PTI’s protest at the political level means that your political system is not based on political consensus and that major political forces in the country do not agree on the rules of the games on how to run the system. But no one here is talking about overthrowing the system. PTI’s demands are normal and routine stuff in a democratic political system. They want their leader released from prison, they want a constitutional amendment rolled back, which a vast public opinion in the country considers against the norms of the constitution and they want redressal of the electoral complaint, which is normal. Nothing radical and revolutionary in these demands. PTI leaders are frustrated with the system, they have shown no signs that they want to overthrow the system. Their media and social media campaigns are not sensitive to the fact that they are dealing with the state machinery that has just prevailed in a civil war-like situation and that doesn’t seem to possess the intellectual capacity to conceptualise the difference between political violence and military-grade terrorism. PTI’s social media campaign is much to be blamed for its image as a party that believes in radical solutions away from the status quo-oriented state machinery. At a more serious level what PTI leaders are demanding, with no exception, is perfectly routine and normal political demands. PMLN PPP and other political parties had in the past put forward similar demands in their political protest campaigns.

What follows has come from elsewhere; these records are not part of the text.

Computed values

1. hexagonal Nb2CrFe3 (P63/mmc), (10-10) facet, 8.3-Å-thick slab: DFT (r2SCAN) (remark: doubtful) electronic DOS in a window of about ±0.2 eV centered on the Fermi energy 0.952 states/eV per atom, spin polarisation in the vicinity of the Fermi level -8.16 %, max. atomic spin moment ms 2.863 μ_B
2. orthorhombic InGaPAs (Pmm2), (010) facet, 10.2-Å-thick slab: hybrid DFT (HSE06) ionisation energy 5.24 eV
3. LuPtSn (P-62m), (10-10) surface, 19.1 Å film: HISS E_vac − EF 3.57 eV
4. orthorhombic RuFeIr4 (Pmmm), (110) facet, 6.5-Å-thick slab: DFT (r2SCAN) (remark: doubtful: it includes the strain energy of another functional's geometry) surface energy 2.33 J/m2
5. tetragonal Ag4Cl3Br (I-42m), Cl-site S (S_{Cl}) (site 2 of 2), substitution level 1/12: DFT (r2SCAN) substitution energy E_sub 1.60 eV
6. monoclinic VSnPtSe6 (Cm), 2D sheet, 2 monolayers: HSE06+D3(BJ) ionisation energy 5.97 eV
7. monoclinic Pt5Ge (C2/m): DFT-PBEsol elastic Debye temperature θD 236.6 K
8. monoclinic ZnN6 (C2): r²SCAN-L calculated max. energy gap near EF 3.717 eV, calculated electronic gap between occupied and empty levels 3.717 eV
9. Nb4Rh (R-3m): DFT (r2SCAN) electronic DOS in a window of about ±0.2 eV centered on the Fermi energy 0.785 states/eV per atom
10. tetragonal VAu3 (P4/nmm), (110) facet, 4.4-Å-thick slab: DFT-PBEsol electronic DOS in a window of about ±0.2 eV centered on the Fermi energy 0.686 states/eV per atom
11. tetragonal Rh5NiS8 (I-4m2), neutral S vacancy (V_{S}) (next to 4 Rh), 28-site supercell, all Δμ = 0 relative to the elemental phases: hybrid DFT (HSE06) (remark: doubtful: it includes the strain energy of another functional's geometry) formation energy E_f 2.38 eV
12. InSbSe3, neutral Se vacancy (V_{Se}) (next to 1 In and 2 Sb) in a sheet, 20 atoms per supercell: hybrid DFT (HSE06) electron affinity (EA) 4.64 eV
13. rhombohedral NiCuAl2 (R3m), (11-20) facet, 5.5-Å-thick slab: DFT (r2SCAN) (remark: doubtful) electronic DOS in a window of about ±0.2 eV centered on the Fermi energy 0.606 states/eV per atom
14. rhombohedral HfZr3V3N7 (R3m), vanadium-site Sn (Sn_{V}) (site 1 of 3), 16.7% Sn-doped: DFT-PBEsol electronic DOS in a window of about ±0.4 eV centered on the Fermi energy 0.482 states/eV per atom
15. Nb2VC2 (C2/m), (001) surface, 5.5 Å film: hybrid DFT (HSE06) E_vac − EF 3.10 eV
16. rhombohedral Ta2NiAl3 (R-3m), Ni-site Ag (Ag_{Ni}), substitution level 1/4: PBEsol+DMFT largest paramagnetic-state d-shell local moment at long times 0.050 μ_B, largest equal-time local magnetic moment of any d shell 0.985 μ_B
17. orthorhombic Mg6Zn2Se5STe2 (Fmm2): DFT-PBEsol (remark: doubtful) direction-averaged hole mass mh (harmonic mean) 0.676 m_e
18. hexagonal MoGe2 (P6222), (0001) facet, 11.2-Å-thick slab: MACE-MPA-0 (machine-learned potential) surface energy 1.11 J/m2
19. BaZnAl2 (R-3m): hybrid DFT (HSE06) calculated energy gap 0.00 eV
20. tetragonal TiCu4ZnAl2 (P4/mmm), neutral Al vacancy (V_{Al}) (next to 8 Cu and 4 Ti), 32 atoms per supercell: DFT-PBEsol electronic DOS in a window of about ±0.4 eV centered on the Fermi energy 0.475 states/eV per atom
21. rhombohedral In4GaAl2As7 (R3m): hybrid DFT (HSE06) calculated max. energy gap near EF 0.703 eV, calculated electronic gap between occupied and empty levels 0.703 eV
22. orthorhombic Sc2Ag3Ga2 (Cmmm): hybrid DFT (HSE06) (remark: doubtful: it includes the strain energy of another functional's geometry) formation enthalpy -0.35 eV/atom
23. tetragonal Sc4CNO2 (I4/mmm), neutral O vacancy (V_{O}), 40-site supercell, all Δμ = 0 relative to the elemental phases: SevenNet-l3i5 (machine-learned potential) formation energy E_f 6.68 eV
24. rhombohedral Ba2PrSbO6 (R-3): HSE12s net magnetization 0.20 μB per atom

DFT results

orthorhombic N₂SiZn (Pna2₁), Si-site Nb (NbSi), 1/8 substitution
functional: r2SCAN+rVV10
energy of substitution: 2.8 eV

bare Ru(0001), surface Ru atom (bonded to 9 Ru, and to Al of the adsorbate; level with the adsorbate-free surface's top heavy atom; one of 3 alike) beside reacted AlMe3 (split into CH3Al (on Ru) and 2 × CH3 (on Ru)), coverage 0.99 per nm² by PBEsol ΔSCF on r²SCAN+rVV10 geometries (remark: its lab check passed, but had no case like this; other products may be lower) -> Ru 3d5/2 core-level binding energy (CLBE, Fermi-level reference, aligned to one measured peak) 279.61 eV, Ru 3d5/2 core-level shift with respect to the substrate line -0.39 eV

DFT results

| Crystal | Space group | System | Method | Remark | Largest ratio of power factor to scattering time at 300 K [×10¹⁰ W/(m K² s)] | Largest ratio of power factor to scattering time at 600 K [×10¹⁰ W/(m K² s)] | Largest ratio of power factor to scattering time at 900 K [×10¹⁰ W/(m K² s)] |
|---|---|---|---|---|---|---|---|
| InAl3(BO3)4 | R32 | valence-band holes | HSE06 + SOC | The holes are so heavy that they may hop rather than move in bands, which the calculation assumes | 14 | 12 | 13 |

Calculated properties

1. Fe2O3 (space group R-3c), (0001) surface, 6.6 Å film: WC (remark: doubtful: it includes the strain energy of another functional's geometry) E_surf 1.75 J/m^2 [experimental value: Fe2O3 (haematite, R-3c): mean surface energy 1.357 J/m² (surface free energy in vacuo)]
2. (110) cubic InZnLaMg surface (space group F4̄3m, No. 216), 5.1 Å thick film: PBEsol E_surf 0.92 J/m^2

Computed values

hybrid DFT (HSE06) run on ZnPt2Y3 [P4/mmm] finished: density of states within about 0.2 eV of the Fermi level = 0.497 states/eV per atom
optPBE-vdW run on AlMn2Ge [I4mm], uniaxially strained by -1% along [110] (remark: doubtful: the average over energy may be far from the value at the Fermi level itself, and can even change the other way) finished: density of states within about 0.2 eV of the Fermi level = 0.684 states/eV per atom
hybrid DFT (HSE06) run on Mo2WTaAs4 [Pmm2], keeping the TaWMo2P4 lattice finished: density of states within about 0.2 eV of the Fermi level = 0.343 states/eV per atom
DFT-LDA run on AgCuTa [P4/nmm] finished: density of states within about 0.2 eV of the Fermi level = 0.447 states/eV per atom
DFT (r2SCAN) run on NiVSrAs2 [I-4m2] finished: density of states within about 0.2 eV of the Fermi level = 0.425 states/eV per atom, spin polarisation near the Fermi level = 36.28 %, shear modulus (Hill average) = 31.99 GPa, Young's modulus (Hill average) = 83.29 GPa, elastic constant C11 = 139.0 GPa, elastic constant C12 = 39.21 GPa
AM05 run on IrCa3C4 [C2/m] finished: density of states within about 0.2 eV of the Fermi level = 0.239 states/eV per atom
DFT-LDA run on CuPtCo [P4/nmm] finished: density of states within about 0.2 eV of the Fermi level = 0.784 states/eV per atom, spin polarisation near the Fermi level = -45.45 %, largest spin moment on one atom = 1.754 μB
hybrid DFT (HSE06) run on CaCu2Sn [P4/mmm] finished: density of states within about 0.2 eV of the Fermi level = 0.345 states/eV per atom, mean Fermi velocity = 9.094 10⁵ m/s, shear modulus (Hill average) = 28.88 GPa, Young's modulus (Hill average) = 74.22 GPa, elastic constant C11 = 101.9 GPa, elastic constant C12 = 36.30 GPa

First-principles data

## tetragonal Pd6SbTe2 in I4mm, tetragonal, +1% equibiaxial strain in (001), other strain components zero
r2SCAN+rVV10 results
density of states within about 0.2 eV of the Fermi level: 0.489 states/eV per atom
energy relative to the unstrained cell: 2.202 meV/atom
mean in-plane stress, positive in tension: 2.061 GPa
First-principles data

CaPd2As (Pnma); DFT (r2SCAN); elongation of the equilibrium shape: 1.14; flatness of the equilibrium shape: 1.13; share of the equilibrium shape on its main form of face: 30 %; mean surface energy of the equilibrium shape: 0.919 J/m²; formation energy of a 5 nm particle: -0.731 eV per atom; sphericity of the equilibrium shape: 0.95
La1 Pt1 Sn1 (No. 189); r²SCAN+rVV10; elongation of the equilibrium shape: 1; flatness of the equilibrium shape: 1.01; share of the equilibrium shape on its main form of face: 54 %; mean surface energy of the equilibrium shape: 1.227 J/m²; formation energy of a 5 nm particle: -0.944 eV per atom; sphericity of the equilibrium shape: 0.96
Cs1 Cu2 Se3 (No. 63); r²SCAN+rVV10; elongation of the equilibrium shape: 1.14; flatness of the equilibrium shape: 1.262; mean surface energy of the equilibrium shape: 0.34 J/m²; formation energy of a 5 nm particle: -0.472 eV per atom; sphericity of the equilibrium shape: 0.91
Fe6 Ga1 (No. 166); DFT (r2SCAN); elongation of the equilibrium shape: 1; flatness of the equilibrium shape: 1.04; mean surface energy of the equilibrium shape: 2.29 J/m²; formation energy of a 5 nm particle: 0.138 eV per atom; sphericity of the equilibrium shape: 0.97
NaZr4Se8 (R-3m); r²SCAN+rVV10; elongation of the equilibrium shape: 1; flatness of the equilibrium shape: 2.63; share of the equilibrium shape on its main form of face: 45 %; mean surface energy of the equilibrium shape: 0.41 J/m²; formation energy of a 5 nm particle: -1.473 eV per atom; sphericity of the equilibrium shape: 0.79
Au1 Mg2 Pd3 (No. 65); r²SCAN+rVV10; elongation of the equilibrium shape: 1; flatness of the equilibrium shape: 1; mean surface energy of the equilibrium shape: 1.602 J/m²; formation energy of a 5 nm particle: -0.394 eV per atom; sphericity of the equilibrium shape: 0.94
CoZn4 (I4/m); r²SCAN+rVV10; elongation of the equilibrium shape: 1; flatness of the equilibrium shape: 1.002; mean surface energy of the equilibrium shape: 1.43 J/m²; formation energy of a 5 nm particle: 0.119 eV per atom; sphericity of the equilibrium shape: 0.92
In1 Pd2 Sr2 (No. 15); r²SCAN+rVV10; elongation of the equilibrium shape: 1.04; flatness of the equilibrium shape: 1; share of the equilibrium shape on its main form of face: 18 %; mean surface energy of the equilibrium shape: 0.91 J/m²; formation energy of a 5 nm particle: -0.515 eV per atom; sphericity of the equilibrium shape: 0.96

Computed values

At the r²SCAN level, Ge₂SbTe₂Se (No. 6) shows an average DOS within approximately ±0.4 eV of the Fermi level of 0.221 states/eV per atom. At the HSE level, Mo substituting for Al (next to 6 Al and 8 Ru) in Ru2Al3 (I4/mmm) (1 in 15) shows an average DOS within approximately ±0.4 eV of the Fermi level of 0.164 states/eV per atom. At the LAK level, neutral interstitial hydrogen in AuCoO₂ (No. 194) (32-site supercell) shows a calculated gap between the highest occupied and lowest unoccupied levels of 0.000 eV. According to r²SCAN, Ti₂Cu₂Al₁₁Ga (No. 12) (intermediate defect pair) has a minimum Ga–Ga separation of 3.883 Å. At the LDA level, RuCo2NiAl4 (P4/mmm) shows a net magnetization of 0.00 μB/atom. At the vdW-DF-cx level, RuPd₃Si₃Ge (No. 6) shows an average DOS within approximately ±0.4 eV of the Fermi level of 0.286 states/eV per atom and an excess enthalpy over a mechanical mixture of Pm RuPd₃Ge₄ and Pm RuPd₃Si₄ of 14.78 meV/atom. At the HSE level, substitutional bromine on the sulfur site (site 2 of 4) in Mg₃Zn₃S₄Te₂ (No. 156) (on 1 of 12 sublattice sites) shows a calculated gap between the highest occupied and lowest unoccupied levels of 0.000 eV. According to r²SCAN, the (110) face of Hf₂Pd₃Ag (No. 99) (4.8 Å slab) has a calculated energy band gap of 0.00 eV. At the MN15-L level, Nb₄GaC₃ (No. 194) shows an average DOS within approximately ±0.4 eV of the Fermi level of 0.281 states/eV per atom. According to HSE, a neutral selenium vacancy defect in Zn₄S₂SeTe (No. 115) (32-site supercell) has an average outward displacement of the defect's nearest neighbors of -0.127 Å and a displacement d_max of the most displaced host atom of 0.726 Å. At the mBJ level, substitutional bismuth on the tin site in BeSnPAs (No. 24) (on 1 of 10 sublattice sites) shows a calculated widest band gap in the vicinity of the Fermi level of 0.401 eV and a calculated gap between the highest occupied and lowest unoccupied levels of 0.259 eV. According to HLE16, HBiSe₂O₆ (No. 36) (remark: doubtful) has an electron effective mass m* of 1.18 m_0. According to LDA, Pt₆ZnSb (No. 123) has an average DOS within approximately ±0.4 eV of the Fermi level of 0.502 states/eV per atom. According to HSE12s+SOC, a (11-20) film of CaLa2P (about 8 Å thick (on the ordered crystal's own axes), with Mg for the outermost Ca) has a calculated energy band gap of 0.00 eV. According to HSE, the (001) face of BaCuSi (No. 198) (13.1 Å slab) has a vacuum work function of 2.90 eV. According to r²SCAN, substitutional lithium on the gallium site (site 1 of 2) in BaSrGa₂Al₂ (No. 99) (on 1 of 8 sublattice sites) has a unit cell dimension a of 4.419 Å, a lattice constant c of 8.349 Å, an average distance from the dopant site to its 4 nearest neighbors of 2.712 Å and an atomic volume change ΔΩ/Ω0 of 2.569 %.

DFT results

- gas-phase reaction GeMe3(NHMe) → GeMe3 + NHMe: a collision-limit estimate on ωB97M-V//PBE0-D3(BJ) (remark: not checked against measurements) common logarithm of an upper bound on the high-pressure-limit rate constant in s⁻¹ at 200 °C -18.5, common logarithm of an upper bound on the high-pressure-limit rate constant in s⁻¹ at 300 °C -12.0, common logarithm of an upper bound on the high-pressure-limit rate constant in s⁻¹ at 400 °C -7.5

At the GGA-PBEsol level, GaB2N2P (Cm) shows a volume of 13.0 Å³/atom. At the GGA-PBEsol level, Pb2HfTiO6 (P4mm) (+0.8% biaxial strain in the (001) plane) (remark: doubtful) shows an electron effective mass of 0.82 m_e. At the r²SCAN level, cubic barium titanium oxide (-1.6% uniaxial strain along [110]) (remark: without LO-TO splitting) shows a highest zone-center phonon of 486 cm-1. Measurements on unstrained BaTiO3 (P4mm) find a highest zone-centre phonon of 515 cm⁻¹ (single crystal, Raman). According to WC, CdCuS₂ (C2/m) (remark: without LO-TO splitting) has a highest zone-center phonon of 319 cm-1. According to r2SCAN+SOC, double perovskite LiSr2ReO6 (Fm-3m) has a volume of 12.1 Å³/atom. According to PW91, face-centered cubic titanium has a bulk modulus of 109 GPa. As measured, Ti (P63/mmc) has a bulk modulus of 104 GPa (293 K). At the DFT-LDA level, SiZrO₄ (I-4m2) (-3.6% biaxial strain in the (001) plane, other dimensions held) shows a calculated band gap of 3.29 eV. In experiments on unstrained SiZrO4 (I41/amd), the band gap is 7.1 eV (estimate from synchrotron-excited luminescence spectra). According to MACE-MPA-0 (machine-learned potential), In₅Zn (R32) (+1% biaxial strain in the (0001) plane, other dimensions held) has an energy relative to the unstrained cell of 1.155 meV/atom and a mean in-plane stress, positive in tension of 0.690 GPa. According to GGA-PBEsol, rubidium tetrachlorocuprate (Cmce) (+2% biaxial strain in the (001) plane) has a lattice constant a of 15.87 Å, a lattice constant b of 7.136 Å, a lattice constant c of 6.935 Å, a density of 3.182 g/cm³, a mean distance to the nearest neighbour of 2.592 Å and a shortest distance from Rb to its first shell of neighbours of 3.307 Å. Experimentally, Rb2CuCl4 (Cmce) has a = 15.534, b = 7.197, c = 7.187 Å (diffraction, on the paper's own axes). According to SevenNet-l3i5 (machine-learned potential), BaLiAs (P-6m2) (-1.2% biaxial strain in the (0001) plane) has a volume of 27.2 Å³/atom. At the GGA-PBEsol level, ScNbAs2 (P-6m2) (remark: without LO-TO splitting) shows a highest zone-center phonon of 307 cm-1. According to MACE-MPA-0 (machine-learned potential), Mn2FePtNi4 (Pmm2) (+3% biaxial strain in the (010) plane, other dimensions held) has an energy relative to the unstrained cell of 25.31 meV/atom and a mean in-plane stress, positive in tension of 10.07 GPa. At the GGA-PBEsol level, La8Te (P-62m) shows a lattice constant a of 9.578 Å, a lattice constant c of 3.829 Å, a density of 6.762 g/cm³, a mean distance to the nearest neighbour of 3.376 Å, a shortest distance from Te to its first shell of neighbours of 3.225 Å and a longest distance from Te to its first shell of neighbours of 3.829 Å. According to GGA-PBEsol, Au4InSn (C2) (+1.6% biaxial strain in the (001) plane, other dimensions held) has a mean distance to the nearest neighbour of 2.878 Å, a shortest distance from Au to its first shell of neighbours of 2.876 Å and a longest distance from Au to its first shell of neighbours of 3.524 Å. According to GGA-PBEsol, SnZnLi₃ (R3m) (+3.6% uniaxial strain along [0001], other dimensions held) has a density of states within about 0.2 eV of the Fermi level of 0.217 states/eV per atom. At the GFN1-xTB (tight binding) level, a 2D form of germanium carbide (+1.6% uniaxial strain along a shortest lattice vector) shows a calculated band gap of 2.35 eV.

The problem is our political discourse is of a pathetically low standard and we as a political community don’t engage in any kind of serious debate or research to ascertain and practice the clear distinction between military-grade terrorism/militancy and violent political protest. Our political system is increasingly showing authoritarian tendencies in dealing with political dissent and protest. The main reason for this is that the state machinery has failed to distinguish between forces that carry out military-grade terrorism/militancy and the uncouth political forces—Chief Minister Khyber Pakhtunkhwa, Ali Amin Gandapur comes to mind--which want to replace the government of one political party with the government of another political party. Vying for power is normal in a parliamentary democracy especially when the difference in the strength of parliamentary parties in the national assembly is very thin. Our state machinery needs to conceptualise this difference, and its leaders should try to diffuse this concept into the rank and file of their forces. Using firearms against political protests, no matter how violent they might turn, is an extremely dangerous exercise, which could have a corrosive impact on the delicate relations that exist between Pakistan society and the state machinery. Your space for committing mistakes is extremely small.